No sooner had the agency been struck by the thunderbolt announcement
that the charity was reviewing its pounds 6 million business, than it
was striking gold at the Campaign Poster Awards for its work on the
account.
This week, the emotional rollercoaster has been replaced by a festering
feeling of injustice from a client perceived as having shown scant
gratitude.
As one former senior Saatchis executive remarks: ’You can be sure that
everybody at the agency is spitting mad.’
On the face of it, the decision to put the account up for grabs after a
15-year relationship seems incomprehensible. The ’full stop’ campaign
has not only raised money and collected a sackful of awards, but won
high acclaim for its allusion to child abuse so serious that childhood
icons from Rupert Bear to Action Man cover their eyes in horror.
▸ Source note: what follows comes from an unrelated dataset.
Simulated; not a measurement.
{"formula": "CsMgAsO4·6H2O", "space_group": "F-43m", "property": "Seebeck coefficient against doping and temperature", "of": {"carriers": "electrons"}, "method": {"name": "Boltzmann equation at a constant relaxation time, on r²SCAN's bands with spin–orbit coupling", "program": "The DFT code and BoltzTraP2 26.3.1", "known_error": "In our only tests with gaps over 1 eV in r²SCAN, on three oxides and TiCoSb, whose gaps reach 2.2 eV, it fell short of all 14 measured coefficients, typically by a third."}, "notes": ["BoltzTraP2 interpolated the bands from 28 k-points that symmetry leaves distinct, and misses further points near the edges by about 1 meV.", "Each mass is that of one parabolic band with as many electrons and the same conductivity or Seebeck coefficient.", "While one sign of carrier conducts, the coefficient depends on how the relaxation time changes with energy, and not on its length. The second set of values has scattering in proportion to the density of states, which in doped crystals missed measurements by more, nearly always falling short, and sometimes had the wrong sign.", "The highest power factor is sought among the dopings of 10¹⁷ to 10²¹ per cm³ that give the coefficient the carriers' own sign, and leave the Fermi level within 0.5 eV of the gap.", "Doping only moves the Fermi level in the static crystal's bands, which is crude at 10²¹ per cm³. Phonon drag and polarons are left out, and whether the crystal can be so doped or so heated isn't calculated.", "The remaining notes are on the crystal's structure and ground state.", "The gap in r²SCAN is typically 20 to 30% too narrow, by our tests."], "caution": "Some of these results are doubtful; see the notes after them.", "values": {"net_doping_per_cm3": [1e+18, 1e+19, 1e+20, 1e+21], "seebeck_coefficient_microvolt_per_K": {"300 K": [-408, -217, -70, null], "600 K": [-498, -302, -127, null], "900 K": [-552, -354, -170, null]}, "seebeck_coefficient_with_scattering_by_density_of_states_microvolt_per_K": {"300 K": [-358, -173, -46, null], "600 K": [-449, -255, -90, null], "900 K": [-501, -305, -125, null]}, "conductivity_over_relaxation_time_1e18_per_ohm_m_s": {"300 K": [0.054, 0.54, 5.1, null], "600 K": [0.052, 0.52, 5.0, null], "900 K": [0.051, 0.51, 4.9, null]}, "fermi_level_above_the_conduction_band_bottom_eV": {"300 K": [-0.06, 0.01, 0.15, null], "600 K": [-0.17, -0.04, 0.13, null], "900 K": [-0.3, -0.12, 0.1, null]}, "conductivity_mass_in_electron_masses": {"300 K": [0.52, 0.53, 0.55, null], "600 K": [0.54, 0.54, 0.56, null], "900 K": [0.56, 0.56, 0.57, null]}, "seebeck_mass_in_electron_masses": {"300 K": [0.51, 0.51, 0.52, null], "600 K": [0.52, 0.52, 0.52, null], "900 K": [0.52, 0.52, 0.53, null]}, "highest_power_factor_over_relaxation_time_1e10_W_per_m_K2_s": {"300 K": 3.0, "600 K": 8.2, "900 K": 15}, "doping_at_that_power_factor_per_cm3": {"300 K": 3e+19, "600 K": 9e+19, "900 K": 2e+20}, "seebeck_coefficient_at_that_power_factor_microvolt_per_K": {"300 K": -131, "600 K": -135, "900 K": -138}, "gap_of_these_bands_eV": 4.98}, "structure": {"cell": {"a": 10.169}, "sites": [["Cs", "4a", 0, 0, 0], ["Mg", "4c", 0.25, 0.25, 0.25], ["H", "48h", 0.1938, 0.1938, 0.5102], ["As", "4b", 0.5, 0.5, 0.5], ["O", "16e", 0.5961, 0.5961, 0.5961], ["O", "24g", 0.0462, 0.25, 0.25]], "relaxed_in": "r²SCAN", "starting_structure": "a measured one from the Crystallography Open Database"}, "ground_state": {"method": "r²SCAN", "program": "dft", "energy_above_hull_meV_per_atom": 0, "magnetic_order": "none"}, "notes_on_the_results": {"notes": ["The bands have a gap of 4.98 eV, against a gap of 4.98 eV without spin–orbit coupling.", "Within 0.3 eV of their bottom, the conduction bands have minima at Γ (one valley).", "A null Seebeck coefficient at one doping is where the Fermi level would lie over 0.5 eV beyond the gap, which wasn't calculated."]}, "run_times": {"this_property": ["r²SCAN+SOC single point with band energies, 3 runs (25 atoms, 4×4×4 k-mesh): from 7 s (bands at 2 k-points) to 29 s (bands at 42 k-points) on 16 vCPUs (AMD EPYC), summing to 46 s.", "BoltzTraP2, band interpolation and Boltzmann transport (25 atoms, 24 bands, 28 irreducible k-points): 10 s on 4 vCPUs (Intel Xeon).", "BoltzTraP2, band interpolation and search for valleys (25 atoms, 24 bands, 28 irreducible k-points): 2 s on 4 vCPUs (Intel Xeon).", "Together these used 13 vCPU-minutes."]}}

The NSPCC - the UK’s highest spending charity - is taking the official
line that the size of its promotional budget means it has a duty to its
trustees to reassess its advertising before moving on to the next stage
of the initiative, which it hopes will raise pounds 300 million.
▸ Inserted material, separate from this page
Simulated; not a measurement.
{"formula": "KSmP4O12", "space_group": "C2/c", "property": "surface energy and band edges", "of": {"face": "(1 1 0)", "termination": "O, with Sm at 0.20 Å beneath it as cut"}, "method": {"name": "r²SCAN on a slab, with HSE06 for the band edges that are marked so", "program": "our DFT code", "known_error": "In our tests on ten faces, ionisation energies were on average 0.4 eV off in HSE06 and 0.8 in r²SCAN, and up to 1.1 and 1.7 too low (MgO), and seven faces' affinities 0.3 and 0.4 eV off on average, and up to 0.9 and 1.2; the surface energy is untested."}, "notes": ["The band edges are the crystal's own, and leave out the face's states in the gap.", "The cut breaks 7.9 K–O (2.75 to 3.39 Å) and 7.9 Sm–O (2.41 to 2.44 Å) bonds per nm², for the two new faces together.", "The band edges leave out the 4f levels of Sm, which may really lie in the gap and set the ionisation energy or the affinity.", "The slab is bare and stoichiometric. A learned potential (PET-OMat) chose its cut and starting positions, from which r²SCAN relaxed it, with its middle held. A reconstruction may have been missed.", "The remaining notes are on the crystal's structure and ground state.", "Sm is calculated as trivalent, with its 4f electrons held in the core, so their moment and levels are left out. Its PAW file is pslibrary's, regenerated with an added f projector that was set by agreement with VASP.", "Sm's empty 4f level may really lie below the conduction band, and narrow the gap.", "The gap in r²SCAN is usually too narrow, unless a real 4f level lies inside it."], "caution": "Some of these results are doubtful; see the notes after them.", "values": {"surface_energy_J_per_m2": 0.57, "ionisation_energy_eV": 7.56, "electron_affinity_eV": 1.28, "ionisation_energy_hse06_eV": 8.41, "electron_affinity_hse06_eV": 0.96, "gap_at_face_eV": 5.78, "filled_surface_states_above_valence_top_eV": 0.5, "tensile_surface_stress_averaged_over_directions_N_per_m": -1.1, "outer_atoms_move_out_from_slab_middle_A": {"O": -0.27}}, "structure": {"cell": {"a": 7.866, "b": 12.402, "c": 10.566, "beta": 110.7}, "sites": [["K", "4e", 0, 0.1838, 0.25], ["Sm", "4e", 0, 0.8804, 0.25], ["P", "8f", 0.0422, 0.3287, 0.9996], ["P", "8f", 0.2172, 0.4772, 0.4402], ["O", "8f", 0.0595, 0.2437, 0.5974], ["O", "8f", 0.0691, 0.4278, 0.9132], ["O", "8f", 0.0932, 0.3728, 0.4281], ["O", "8f", 0.151, 0.0135, 0.4184], ["O", "8f", 0.2112, 0.2988, 0.1133], ["O", "8f", 0.2192, 0.0259, 0.6757]], "relaxed_in": "r²SCAN", "starting_structure": "a measured one from the Crystallography Open Database", "slab": {"atoms": 108, "thickness_A": 19.0, "surface_cell": {"a": 7.34, "b": 10.57, "gamma": 100.9}}}, "ground_state": {"method": "r²SCAN", "program": "our DFT code", "energy_above_hull_meV_per_atom": 0, "magnetic_order_without_4f_moments": "none"}, "notes_on_the_results": {"notes": ["Relaxing moves O atoms by up to 1.5 Å, so the values are of a face that has rearranged, and may no longer end as it was cut.", "The gap is wider than any in our tests, so the band edges may be off by more than in those.", "The surface stress isn't converged with thickness: a thinner slab gives -0.5 N/m."]}, "run_times": {"this_property": ["The learned potential PET-OMat, first guess at the structure, which DFT may not use (36 atoms): 15 s on 4 vCPUs (AMD EPYC).", "The learned potential PET-OMat, screening and relaxations of candidate slabs, 4 runs: from 3.6 min (at most 128 atoms, 1 face) to 23 min (at most 128 atoms, 12 faces) on 16 vCPUs (AMD EPYC), summing to 43 min.", "Our DFT code, r²SCAN relaxation in a fixed cell, 5 runs (6 k-points, cell with vacuum): from 33 s (72 atoms, 9 steps) to 91 s (108 atoms, 10 steps) on 16 vCPUs (AMD EPYC), summing to 5.2 min.", "Our DFT code, r²SCAN single point, 8 runs: from 9 s (72 atoms, 4 k-points, cell with vacuum) to 36 s (108 atoms, 6 k-points, cell with vacuum) on 16 vCPUs, summing to 2.6 min.", "Our DFT code, r²SCAN single point, 2 runs (36 atoms, 24 k-points): 14 to 17 s each on 4 vCPUs (AMD EPYC).", "Our DFT code, r²SCAN single point with band energies, 2 runs (108 atoms, 6 k-points, bands at 17 k-points, cell with vacuum): 58 to 68 s each on 16 vCPUs (AMD EPYC).", "Our DFT code, r²SCAN single point with band energies, 2 runs (36 atoms, bands at 1 k-point): 8 s (12 k-points) and 25 s (18 k-points) on 4 vCPUs.", "Our DFT code, HSE06 single point with band energies (36 atoms, 12 k-points, bands at 1 k-point): 3.5 min on 16 vCPUs (AMD EPYC).", "Our DFT code, HSE06 single point, 2 runs (72 atoms, 4 k-points, cell with vacuum): 34 to 94 min each on 16 vCPUs.", "Together these used 49 vCPU-hours.", "These runs were for 3 cuts of its faces together."]}}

Partly true, perhaps, but not the whole answer to why one of
advertising’s most enduring agency-client marriages has hit the
rocks.
The brief sent out to the six shops invited to pitch for the account
gives an indication of the real reason. Levels of service are a
recurring theme in the document - described by one person who has seen
it as having ’a petulant edge’- along with calls for focused and
relevant advertising produced by an account team that is committed,
reliable and available when needed.
From this, it takes no genius to deduce that the source of the problems
goes much deeper than the creative work. The issue is the tender loving
care that the NSPCC feels has been lacking.
Indeed, some Charlotte Street creatives have been grumbling that the
NSPCC is looking for a new shop because brilliant creative work has not
been matched by the account handling. The fact that the newly appointed
agency will be expected to retain the ’full stop’ theme only reinforces
the belief.
Tamara Ingram, the agency’s joint chief executive, was told of the
review the day before the Campaign awards and even now finds it hard to
believe that the business which she and the group account director, John
Rudaizky, have tended for so long could be heading elsewhere.
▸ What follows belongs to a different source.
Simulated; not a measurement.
{"formula": "CoIrGaAl", "space_group": "F-43m", "property": "optical response and colour of a metal", "method": {"name": "r²SCAN", "program": "dft", "known_error": "In our tests on 21 metals, its reflectance near 633 nm missed the measured one by 4 percentage points in the median, but by 19 to 28 in copper, TiN and AuAl₂, and in an earlier test by 38 in VN."}, "notes": ["The spectrum is that of independent particles, without local fields or spin–orbit coupling. The free electrons' damping isn't calculated, but taken as 0.1 eV. The transitions between bands are smeared by 0.1 eV, and their lifetimes, which would smooth peaks and dips, are left out.", "A reflectance is a flat surface's at normal incidence, and the colour is that of its mirror reflection in daylight. They and ε are means over polarisations. The film is free-standing and has that mean ε, and the sunlight is AM1.5G. The sphere is far smaller than the wavelength, and a value for a range is a mean over photon energy.", "These are the figures of the magnetic order that is given, and can change much with that order. The plasma energy and colour can be far off if the moments are false. Its magnetic order, with its orbitals, has less symmetry than the structure, and so adds to any difference between polarisations. Domains, or warmth, would average that part out.", "The lowest plasmon is taken as the first energy at which ε₁ rises through zero with an ε₂ under 2, or under 5 if that zero is sharp. The strongest peak of energy loss can lie far higher. Over 8 eV ε₁ often grazes zero, so the plasmon can be many eV wide, and another zero could have counted. Its energy hasn't been tested against measurement.", "The remaining notes are on the crystal's structure and ground state.", "r²SCAN puts the magnetic metals Cr, Fe and Co too low in energy beside many of their compounds, so one that has been made can seem unstable, most of all where that element is among its competing phases.", "r²SCAN can give a metal moments that are too large, or that the real one lacks, and can choose the wrong order."], "structure": {"cell": {"a": 5.897}, "sites": [["Co", "4a", 0, 0, 0], ["Ir", "4b", 0.5, 0.5, 0.5], ["Ga", "4c", 0.25, 0.25, 0.25], ["Al", "4d", 0.75, 0.75, 0.75]], "relaxed_in": "r²SCAN", "starting_structure": "a calculated one from the Alexandria database"}, "values": {"unscreened_plasma_energy_of_free_electrons_eV": 4.6, "lowest_plasmon_eV": 20.48, "interband_onset_eV": null, "reflectance_percent": {"450 nm": 45, "550 nm": 51, "633 nm": 58, "650 nm": 58}, "permittivity_at_633_nm": {"ε1": -3.6, "ε2": 21}, "interband_ε2": {"0.5 eV": 33, "0.75 eV": 21, "1 eV": 20, "1.25 eV": 19, "1.5 eV": 23, "2 eV": 19, "3 eV": 11, "5 eV": 6.6}, "plasmonic_quality_−ε1/ε2_at_633_nm": 0.17, "colour_CIELAB": {"L*": 77, "a*": 2, "b*": 6, "C*": 6}, "sunlight_absorbed_by_an_opaque_piece_percent": 45, "daylight_through_a_10_nm_film_percent": 27, "width_of_hyperbolic_range_eV": null, "absorption_of_a_small_sphere_in_water_um2_per_um3": {"400 to 700 nm": 17, "700 to 1350 nm": 5.8}, "mean_interband_ε2_from_800_to_2500_nm": 22}, "ground_state": {"method": "r²SCAN", "program": "dft", "energy_above_hull_meV_per_atom": 37, "magnetic_order": "antiferromagnetic"}, "notes_on_the_results": {"notes": ["The free electrons' plasma energy is 4.60 eV (4.7 at 4° from a, 4.7 at 4° from b and 4.3 along c). The mean ε₁ first rises through zero at 1.13 eV, but with an ε₂ of 21 that is too damped to count as a plasmon. The lowest zero that is sharp, or has little loss, is the plasmon at 20.48 eV.", "Up to 8 eV, the mean ε₂ of the transitions between bands has local peaks of 25 at 1.7 eV and 9.1 at 6.5 eV. It is already over 1 at 0.3 eV, the lowest energy that is looked at, so no onset is given. A clear window, in which it stays under 1 just above the plasmon, is looked for only where the plasmon lies under 5 eV.", "At 633 nm, depending on the polarisation, the reflectance runs from 56 to 60%, a contrast of 4 points.", "The absorption of a small sphere of it in water has no strong, clear peak between 0.5 and 5 eV, but rises to 43 μm² per μm³ by 5 eV. The sphere's plasmon needs ε₁ near −3.5 and a small ε₂.", "From 2.57 eV to 3.34 eV, ε₁ is negative for one polarisation and positive for another, and that is the widest of several such stretches. But to count as hyperbolic it has to be larger in size than ε₂ in both, and no such range is 0.05 eV wide. Within that stretch it comes nearest at 2.80 eV, where ε is −2.2 + 13i along c and 1.3 + 12i along b.", "The order of its spins splits polarisations that the structure makes alike, so its contrast between polarisations and any hyperbolic range may owe something to that order, and aren't given as values."]}, "run_times": {"this_property": ["r²SCAN single point with independent-particle optics (8 atoms, 2,048 k-points, 105 bands, k·p interpolation between the k-points, spin-polarised): 2.6 min on 16 vCPUs (Intel Xeon)."]}}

If there were lapses, she insists they were rare. ’I don’t think anybody
could have been more committed to the NSPCC than we were.’ Will the
agency repitch? ’I have to decide whether it would be right for them or
for us.’
Her dilemma is characteristic of the changing relationship between
agencies and charity clients. The days are gone when charities came
cap-in-hand to the ad industry and gave their appointed shops carte
blanche in return for allowing them to produce advertising that not only
won awards but helped attract other clients with deeper pockets.
Justin Cernis, managing partner of Barratt Cernis Delves & Partners,
recalls how, as an account director at Young & Rubicam, he presented 18
different executions to a senior executive of Mencap. ’I could tell that
he hated them all,’ he remembers. ’But he just couldn’t bring himself to
say so because we were doing them for nothing.’
Today, few charities display such reticence. Compassion fatigue among
the public has forced them to hire marketing professionals like Trish
Evans, the NSPCC’s communications director, formerly with Andersen
Consulting and the PR company, Burson Marsteller. They know their ads
have to work hard to stand out in a crowd.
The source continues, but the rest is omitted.